• EXERCISE DIRECTIONS:
Report every line below that has the string "surfaces" in it.

- Opening Delimiter -

Relaxed surfaces of AlW3 (P4/nmm)

Miller indices refer to the conventional cell with roughly a = 3.1 Å, c = 12.6 Å. A slab's termination, or an adsorbate's site, needn't be the most stable one. Unless it was free, the lattice is the bulk crystal's, which may come from another functional.

A (001) slab (2 Al and 6 W atoms), relaxed in r2SCAN:
8
Lattice="3.1891 0 0 0 3.1891 0 0 0 25.4884" pbc="T T F"
Al 2.392 2.392 7.484
W 0.797 0.797 8.863
W 2.392 2.392 10.369
W 0.797 0.797 11.997
W 2.392 2.392 13.492
W 0.797 0.797 15.119
W 2.392 2.392 16.625
Al 0.797 0.797 18.004

Relaxed structures: Sn3HfF10

In Sn3HfF10, every Sn atom was replaced by Ge or Sr. Each began in the structure of Sn3HfF10, and the atoms and the lattice relaxed within its symmetry.

Ge3HfF10 (Pmmm), held on the lattice of Sn3HfF10, relaxed in PBE (GPAW):
{"group": "Pmmm", "cell": {"a": 3.779, "b": 6.878, "c": 7.568}, "sites": [["F", "1e", 0, 0.5, 0], ["F", "1g", 0, 0.5, 0.5], ["F", "2o", 0.5, 0.1661, 0], ["F", "2p", 0.5, 0.2484, 0.5], ["F", "4u", 0, 0.177, 0.2304], ["Ge", "1c", 0, 0, 0.5], ["Ge", "2t", 0.5, 0.5, 0.2858], ["Hf", "1a", 0, 0, 0]]}
Relaxed structures: Li2TaNbO6

In Li2TaNbO6, every Li atom was replaced by Na, K or Ag. Each began in the structure of Li2TaNbO6, and the atoms and the lattice relaxed within its symmetry.

Ag2TaNbO6 (P4/m), unstable to distortion according to a learned potential, relaxed in PBEsol (VASP):
{"group": "P4/m", "cell": {"a": 5.504, "c": 3.954}, "sites": [["Ag", "2f", 0, 0.5, 0.5], ["Nb", "1c", 0.5, 0.5, 0], ["O", "1b", 0, 0, 0.5], ["O", "1d", 0.5, 0.5, 0.5], ["O", "4j", 0.195, 0.3054, 0], ["Ta", "1a", 0, 0, 0]]}

Relaxed structures: KNaH2S2

One point defect at a time was put into KNaH2S2: H vacancy (site 2 of 2); K interstitial. The perfect cell has 36 atoms. Its lattice was held, and the atoms relaxed.

A neutral H vacancy (site 2 of 2) in KNaH2S2 (Pm), 36-atom cell, spin-polarized, relaxed in PBE:
35
Lattice="5.3268 -4.9474 6.2277 5.3268 4.9474 6.2277 -7.3544 4.9474 6.2381" pbc="T T T"
H -1.209 2.474 3.703
H 3.097 -2.474 3.923
S 1.742 2.474 3.994
S -2.332 2.474 4.462
K 3.976 0.164 4.724
K -0.179 0.002 4.782
Na 5.791 -2.474 7.635
Na 1.964 -2.474 7.8
S 4.386 0.129 7.816
S 4.386 4.818 7.816
S -3.267 4.995 7.789
S 0.494 0.022 7.874
Na -1.958 2.474 7.881
S 0.494 4.925 7.874
Na 2.197 2.474 8.112
Na 6.068 2.474 8.084
H -4.536 5.116 8.256
H -0.709 0.001 8.507
H -0.709 4.946 8.507
H 3.416 -0.12 8.729
H 3.416 5.068 8.729
H -4.563 7.421 9.373
H -0.102 2.474 10.469
H -0.186 7.421 10.518
S 7.22 2.474 10.774
S 3.041 2.474 10.857
K 9.303 -0.164 10.952
K 5.148 -0.002 11.009
S -1.364 2.474 10.963
K 0.952 -0.018 11.098
K 0.952 4.965 11.098
S -1.204 7.421 11.41
Na 3.438 2.474 13.716
S 2.06 4.9 14.017
H 0.791 4.779 14.483

A neutral K interstitial in KNaH2S2 (Pm), 36-atom cell, relaxed in PBE:
37
Lattice="5.3268 -4.9474 6.2277 5.3268 4.9474 6.2277 -7.3544 4.9474 6.2381" pbc="T T T"
H 3.095 -2.263 3.835
H -0.775 2.533 4.128
S -2.132 2.431 4.178
S 1.807 2.413 4.276
K -0.087 -0.182 4.642
Na -2.219 2.167 7.022
K 2.8 2.441 7.195
Na 2.14 -2.056 7.641
S 0.198 0.314 7.73
S 5.09 4.515 7.699
S 4.668 -0.015 7.795
S -3.14 4.711 7.759
S 0.87 5.095 7.847
H -0.495 5.124 7.884
Na 5.711 -2.659 7.991
H -4.492 4.802 7.961
Na 6.638 2.126 8.169
H 3.914 4.755 8.347
H -0.571 -0.365 8.63
H 3.72 0.197 8.746
Na 0.342 2.677 9.17
H -0.386 7.08 9.428
H 8.01 -2.137 9.541
H 3.934 2.516 9.846
S -1.122 7.539 10.482
S 2.881 2.47 10.705
K -3.099 5.037 10.864
S 7.407 2.484 10.955
K 1.031 5.211 11.022
K 1.067 -0.153 11.071
K 5.283 0.097 11.083
S -0.946 2.575 11.501
H 0.172 2.545 12.297
Na 2.932 2.523 13.85
H 0.191 4.617 13.956
S 1.499 4.976 14.088
K 2.214 5.082 17.164

Relaxed structures: CsRbCl2

In CsRbCl2, one Cl atom in 16 (next to 4 Cs and 2 Rb) was replaced by Se or I. All runs used one cell of 32 atoms, in which the atoms and the lattice relaxed.

CsRbCl2 (P4/mmm), relaxed in MS2 (GPAW):
{"group": "P4/mmm", "cell": {"a": 4.829, "c": 6.829}, "sites": [["Cl", "1b", 0, 0, 0.5], ["Cl", "1c", 0.5, 0.5, 0], ["Cs", "1a", 0, 0, 0], ["Rb", "1d", 0.5, 0.5, 0.5]]}

Se substituting for Cl (next to 4 Cs and 2 Rb) in CsRbCl2 (P4/mmm), 1 in 16, spin-polarized, relaxed in PBEsol (GPAW):
{"group": "I4/mmm", "cell": {"a": 13.492, "c": 13.513}, "sites": [["Cl", "2b", 0, 0, 0.5], ["Cl", "4c", 0, 0.5, 0], ["Cl", "8h", 0.2499, 0.2499, 0.5], ["Cl", "16n", 0, 0.2516, 0.2506], ["Cs", "8i", 0, 0.2547, 0], ["Cs", "8j", 0, 0.2499, 0.5], ["Rb", "4d", 0, 0.5, 0.25], ["Rb", "4e", 0, 0, 0.2562], ["Rb", "8f", 0.25, 0.25, 0.25], ["Se", "2a", 0, 0, 0]]}

I substituting for Cl (next to 4 Cs and 2 Rb) in CsRbCl2 (P4/mmm), 1 in 16, relaxed in PBEsol (GPAW):
{"group": "I4/mmm", "cell": {"a": 13.607, "c": 13.531}, "sites": [["Cl", "2b", 0, 0, 0.5], ["Cl", "4c", 0, 0.5, 0], ["Cl", "8h", 0.2492, 0.2492, 0.5], ["Cl", "16n", 0, 0.2517, 0.251], ["Cs", "8i", 0, 0.2616, 0], ["Cs", "8j", 0, 0.2501, 0.5], ["I", "2a", 0, 0, 0], ["Rb", "4d", 0, 0.5, 0.25], ["Rb", "4e", 0, 0, 0.2611], ["Rb", "8f", 0.25, 0.25, 0.25]]}

I substituting for Cl (next to 4 Cs and 2 Rb) in CsRbCl2 (P4/mmm), 1 in 16, relaxed in MS2 (GPAW):
{"group": "I4/mmm", "cell": {"a": 13.805, "c": 13.728}, "sites": [["Cl", "2b", 0, 0, 0.5], ["Cl", "4c", 0, 0.5, 0], ["Cl", "8h", 0.2491, 0.2491, 0.5], ["Cl", "16n", 0, 0.2519, 0.2512], ["Cs", "8i", 0, 0.2618, 0], ["Cs", "8j", 0, 0.2501, 0.5], ["I", "2a", 0, 0, 0], ["Rb", "4d", 0, 0.5, 0.25], ["Rb", "4e", 0, 0, 0.2613], ["Rb", "8f", 0.25, 0.25, 0.25]]}
Relaxed structures: Co7Ge

One point defect at a time was put into Co7Ge: Co vacancy (site 2 of 5); Ge vacancy. The perfect cell has 32 atoms. Its lattice was held, and the atoms relaxed.

A neutral Co vacancy (site 2 of 5) in Co7Ge (Pmm2), 32-atom cell, spin-polarized, relaxed in r2SCAN:
{"group": "Imm2", "cell": {"a": 8.143, "b": 9.953, "c": 8.7}, "sites": [["Co", "2a", 0, 0, 0.9953], ["Co", "2b", 0, 0.5, 0.4955], ["Co", "2b", 0, 0.5, 0.9958], ["Co", "4d", 0, 0.1258, 0.242], ["Co", "4d", 0, 0.1265, 0.7448], ["Co", "4d", 0, 0.2452, 0.5018], ["Co", "4d", 0, 0.2501, 0.0021], ["Co", "4d", 0, 0.3734, 0.2482], ["Co", "4d", 0, 0.3768, 0.7478], ["Co", "8e", 0.2484, 0.3733, 0.5837], ["Co", "8e", 0.2484, 0.3737, 0.0861], ["Co", "8e", 0.2499, 0.2467, 0.3358], ["Ge", "4c", 0.237, 0, 0.3417], ["Ge", "4c", 0.2489, 0, 0.8346]]}

A neutral Co vacancy (site 2 of 5) in Co7Ge (Pmm2), 32-atom cell, spin-polarized, relaxed in PBEsol:
{"group": "Imm2", "cell": {"a": 8.026, "b": 9.918, "c": 8.56}, "sites": [["Co", "2a", 0, 0, 0.0005], ["Co", "2b", 0, 0.5, 0.4994], ["Co", "2b", 0, 0.5, 0.9982], ["Co", "4d", 0, 0.1264, 0.746], ["Co", "4d", 0, 0.1273, 0.2463], ["Co", "4d", 0, 0.2486, 0.5009], ["Co", "4d", 0, 0.2489, 0.9991], ["Co", "4d", 0, 0.3734, 0.248], ["Co", "4d", 0, 0.3771, 0.7491], ["Co", "8e", 0.2491, 0.3735, 0.5834], ["Co", "8e", 0.2497, 0.2482, 0.3353], ["Co", "8e", 0.2498, 0.3738, 0.0842], ["Ge", "4c", 0.2359, 0, 0.34], ["Ge", "4c", 0.2489, 0, 0.8332]]}

A neutral Ge vacancy in Co7Ge (Pmm2), 32-atom cell, spin-polarized, relaxed in r2SCAN:
{"group": "Imm2", "cell": {"a": 8.143, "b": 9.953, "c": 8.7}, "sites": [["Co", "4c", 0.2385, 0.5, 0.7417], ["Co", "4c", 0.2498, 0, 0.7502], ["Co", "4d", 0, 0.1261, 0.3346], ["Co", "4d", 0, 0.1281, 0.8345], ["Co", "4d", 0, 0.249, 0.0849], ["Co", "4d", 0, 0.2595, 0.5844], ["Co", "4d", 0, 0.3748, 0.8289], ["Co", "4d", 0, 0.3759, 0.3408], ["Co", "8e", 0.2434, 0.3762, 0.4999], ["Co", "8e", 0.2474, 0.2492, 0.2513], ["Co", "8e", 0.2497, 0.1263, 0.4981], ["Ge", "2a", 0, 0, 0.0847], ["Ge", "2a", 0, 0, 0.5858], ["Ge", "2b", 0, 0.5, 0.0848]]}

A neutral Ge vacancy in Co7Ge (Pmm2), 32-atom cell, spin-polarized, relaxed in PBEsol:
{"group": "Imm2", "cell": {"a": 8.026, "b": 9.918, "c": 8.56}, "sites": [["Co", "4c", 0.2427, 0.5, 0.7454], ["Co", "4c", 0.2491, 0.5, 0.2525], ["Co", "4d", 0, 0.1266, 0.3323], ["Co", "4d", 0, 0.1277, 0.835], ["Co", "4d", 0, 0.2499, 0.084], ["Co", "4d", 0, 0.2553, 0.5839], ["Co", "4d", 0, 0.375, 0.339], ["Co", "4d", 0, 0.3758, 0.8278], ["Co", "8e", 0.2428, 0.3773, 0.5024], ["Co", "8e", 0.2495, 0.1267, 0.4986], ["Co", "8e", 0.2497, 0.2497, 0.7498], ["Ge", "2a", 0, 0, 0.0829], ["Ge", "2a", 0, 0, 0.5839], ["Ge", "2b", 0, 0.5, 0.0828]]}

Relaxed structures: LaRhGe

Films of LaRhGe with (110) faces were cut to different thicknesses. Each has the bulk's composition, and bare surfaces. Indices refer to the conventional cell of the ordered crystal (I41md). The in-plane lattice was held at the bulk's, and all atoms relaxed.

The (110) surface of LaRhGe (I41md), 4.6 Å film, relaxed in r2SCAN:
9
Lattice="6.1963 0 0 -3.0981 7.0746 0 0 0 16.06" pbc="T T F"
Ge 2.996 5.929 6.498
La 0.023 7.039 6.46
Rh 0.247 1.133 7.321
Ge 4.647 2.633 8.03
La 1.549 3.623 8.03
Rh -1.549 5.019 8.03
Rh 2.852 1.133 8.739
Ge 0.102 5.929 9.562
La 3.075 7.039 9.6

The (110) surface of LaRhGe (I41md), 4.6 Å film, relaxed in PBEsol:
9
Lattice="6.12 0 0 -3.06 7.0384 0 0 0 16.06" pbc="T T F"
Ge 2.923 5.898 6.5
La 0.009 6.994 6.47
Rh 0.275 1.119 7.317
Ge 4.59 2.612 8.03
La 1.53 3.623 8.03
Rh -1.53 5.015 8.03
Rh 2.785 1.119 8.743
Ge 0.137 5.898 9.56
La 3.051 6.994 9.59

The (110) surface of LaRhGe (I41md), 6.1 Å film, relaxed in r2SCAN:
12
Lattice="6.1963 0 0 -3.0981 7.0746 0 0 0 17.59" pbc="T T F"
La 1.528 3.397 7.057
La -0.021 6.934 7.057
Ge 4.458 2.545 7.386
Ge 2.909 6.083 7.384
Rh 0.21 1.321 8.18
Rh -1.34 4.858 8.18
Rh 3.307 1.32 9.41
Rh 1.759 4.858 9.41
Ge 1.36 2.546 10.206
Ge -0.189 6.083 10.204
La 4.627 3.397 10.533
La 3.077 6.934 10.533

The (110) surface of LaRhGe (I41md), 6.1 Å film, relaxed in PBEsol:
12
Lattice="6.12 0 0 -3.06 7.0384 0 0 0 17.59" pbc="T T F"
La 1.503 3.382 7.076
La -0.028 6.901 7.076
Ge 4.398 2.533 7.388
Ge 2.868 6.052 7.388
Rh 0.219 1.311 8.193
Rh -1.311 4.83 8.192
Rh 3.279 1.311 9.397
Rh 1.749 4.83 9.397
Ge 1.338 2.533 10.202
Ge -0.192 6.052 10.202
La 4.562 3.382 10.514
La 3.033 6.901 10.514

The (110) surface of LaRhGe (I41md), 7.6 Å film, relaxed in r2SCAN:
15
Lattice="6.1963 0 0 -3.0981 7.0746 0 0 0 19.12" pbc="T T F"
Ge 3.037 5.9 6.517
La -0.094 7.05 6.69
Rh 0.106 1.179 6.853
Rh -1.472 4.892 7.934
Ge 4.614 2.493 7.951
La 1.529 3.532 8.009
La 0 0.097 9.56
Rh 3.098 1.389 9.56
Ge 0 5.961 9.56
La -1.529 3.532 11.111
Ge 1.582 2.493 11.169
Rh 1.472 4.892 11.186
Rh -0.106 1.179 12.267
La 0.094 7.05 12.43
Ge 3.159 5.9 12.603

The (110) surface of LaRhGe (I41md), 7.6 Å film, relaxed in PBEsol:
15
Lattice="6.12 0 0 -3.06 7.0384 0 0 0 19.12" pbc="T T F"
Ge 2.938 5.819 6.483
La 2.975 0.015 6.74
Rh 0.2 1.094 6.97
Rh -1.486 4.904 7.934
Ge 4.611 2.504 7.958
La 1.522 3.534 8.066
La 0 0.077 9.56
Rh 3.06 1.406 9.56
Ge 0 5.943 9.56
La -1.522 3.534 11.054
Ge 1.509 2.504 11.162
Rh 1.486 4.904 11.186
Rh -0.2 1.094 12.15
La 3.145 0.015 12.38
Ge 3.182 5.819 12.637

Relaxed structures: OsO2Cl2

Sheets with different numbers of (001) layers were taken from layered OsO2Cl2, stacked as in the bulk. Indices refer to the conventional cell of the ordered crystal (I4/mmm). Each sheet stands free in vacuum, and its atoms and in-plane lattice relaxed.

OsO2Cl2 (I4/mmm), spin-polarized, relaxed in r2SCAN+D3(BJ):
{"group": "I4/mmm", "cell": {"a": 3.692, "c": 14.083}, "sites": [["Cl", "4e", 0, 0, 0.1646], ["O", "4c", 0, 0.5, 0], ["Os", "2a", 0, 0, 0]]}

OsO2Cl2 (I4/mmm), spin-polarized, relaxed in rVV10:
{"group": "I4/mmm", "cell": {"a": 3.742, "c": 13.731}, "sites": [["Cl", "4e", 0, 0, 0.1719], ["O", "4c", 0, 0.5, 0], ["Os", "2a", 0, 0, 0]]}

OsO2Cl2 (I4/mmm), spin-polarized, relaxed in r2SCAN+D3(BJ)-ATM:
{"group": "I4/mmm", "cell": {"a": 3.693, "c": 14.155}, "sites": [["Cl", "4e", 0, 0, 0.1638], ["O", "4c", 0, 0.5, 0], ["Os", "2a", 0, 0, 0]]}

A sheet of OsO2Cl2 (I4/mmm), 1 layer, spin-polarized, relaxed in r2SCAN+D3(BJ):
5
Lattice="3.6984 0 0 0 3.6984 0 0 0 17.7219" pbc="T T F"
Cl 0 0 6.548
Os 0 0 8.861
O 1.849 0 8.861
O 0 1.849 8.861
Cl 0 0 11.174

A sheet of OsO2Cl2 (I4/mmm), 1 layer, spin-polarized, relaxed in rVV10 (doubtful):
5
Lattice="3.7405 0 0 0 3.7405 0 0 0 17.7219" pbc="T T F"
Cl 0 0 6.504
Os 0 0 8.861
O 1.87 0 8.861
O 0 1.87 8.861
Cl 0 0 11.218

A sheet of OsO2Cl2 (I4/mmm), 1 layer, spin-polarized, relaxed in r2SCAN+D3(BJ)-ATM:
5
Lattice="3.6984 0 0 0 3.6984 0 0 0 17.7219" pbc="T T F"
Cl 0 0 6.548
Os 0 0 8.861
O 1.849 0 8.861
O 0 1.849 8.861
Cl 0 0 11.174

A sheet of OsO2Cl2 (I4/mmm), 2 layers, spin-polarized, relaxed in r2SCAN+D3(BJ):
10
Lattice="3.6978 0 0 0 3.6978 0 0 0 24.5876" pbc="T T F"
Cl 0 0 6.449
Os 0 0 8.763
O 1.849 0 8.764
O 0 1.849 8.764
Cl 0 0 11.076
Cl 1.849 1.849 13.511
O 1.849 0 15.824
O 0 1.849 15.824
Os 1.849 1.849 15.824
Cl 1.849 1.849 18.139

A sheet of OsO2Cl2 (I4/mmm), 2 layers, spin-polarized, relaxed in rVV10 (doubtful):
10
Lattice="3.7417 0 0 0 3.7417 0 0 0 24.5876" pbc="T T F"
Cl 0 0 6.509
Os 0 0 8.864
O 1.871 0 8.868
O 0 1.871 8.868
Cl 0 0 11.227
Cl 1.871 1.871 13.36
O 1.871 0 15.72
O 0 1.871 15.72
Os 1.871 1.871 15.723
Cl 1.871 1.871 18.078

A sheet of OsO2Cl2 (I4/mmm), 2 layers, spin-polarized, relaxed in r2SCAN+D3(BJ)-ATM:
10
Lattice="3.6983 0 0 0 3.6983 0 0 0 24.5876" pbc="T T F"
Cl 0 0 6.428
Os 0 0 8.743
O 1.849 0 8.743
O 0 1.849 8.743
Cl 0 0 11.056
Cl 1.849 1.849 13.531
O 1.849 0 15.845
O 0 1.849 15.845
Os 1.849 1.849 15.845
Cl 1.849 1.849 18.159

A sheet of OsO2Cl2 (I4/mmm), 3 layers, spin-polarized, relaxed in r2SCAN+D3(BJ):
15
Lattice="3.6977 0 0 0 3.6977 0 0 0 31.4533" pbc="T T F"
Cl 0 0 6.345
Os 0 0 8.659
O 1.849 0 8.659
O 0 1.849 8.659
Cl 0 0 10.971
Cl 1.849 1.849 13.412
O 1.849 0 15.727
O 0 1.849 15.727
Os 1.849 1.849 15.727
Cl 1.849 1.849 18.041
Cl 0 0 20.482
Os 0 0 22.794
O 1.849 0 22.794
O 0 1.849 22.794
Cl 0 0 25.109

A sheet of OsO2Cl2 (I4/mmm), 3 layers, spin-polarized, relaxed in rVV10 (doubtful):
15
Lattice="3.7421 0 0 0 3.7421 0 0 0 31.4533" pbc="T T F"
Cl 0 0 6.519
Os 0 0 8.873
O 1.871 0 8.877
O 0 1.871 8.877
Cl 0 0 11.236
Cl 1.871 1.871 13.367
O 1.871 0 15.727
O 0 1.871 15.727
Os 1.871 1.871 15.727
Cl 1.871 1.871 18.086
Cl 0 0 20.218
Os 0 0 22.58
O 1.871 0 22.576
O 0 1.871 22.576
Cl 0 0 24.935

A sheet of OsO2Cl2 (I4/mmm), 3 layers, spin-polarized, relaxed in r2SCAN+D3(BJ)-ATM:
15
Lattice="3.6986 0 0 0 3.6986 0 0 0 31.4533" pbc="T T F"
Cl 0 0 6.316
Os 0 0 8.63
O 1.849 0 8.63
O 0 1.849 8.63
Cl 0 0 10.943
Cl 1.849 1.849 13.412
O 1.849 0 15.727
O 0 1.849 15.727
Os 1.849 1.849 15.727
Cl 1.849 1.849 18.042
Cl 0 0 20.511
Os 0 0 22.824
O 1.849 0 22.823
O 0 1.849 22.823
Cl 0 0 25.138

- Closing Delimiter -

• EXPECTED OUTPUT:
Relaxed surfaces of AlW3 (P4/nmm)
Films of LaRhGe with (110) faces were cut to different thicknesses. Each has the bulk's composition, and bare surfaces. Indices refer to the conventional cell of the ordered crystal (I41md). The in-plane lattice was held at the bulk's, and all atoms relaxed.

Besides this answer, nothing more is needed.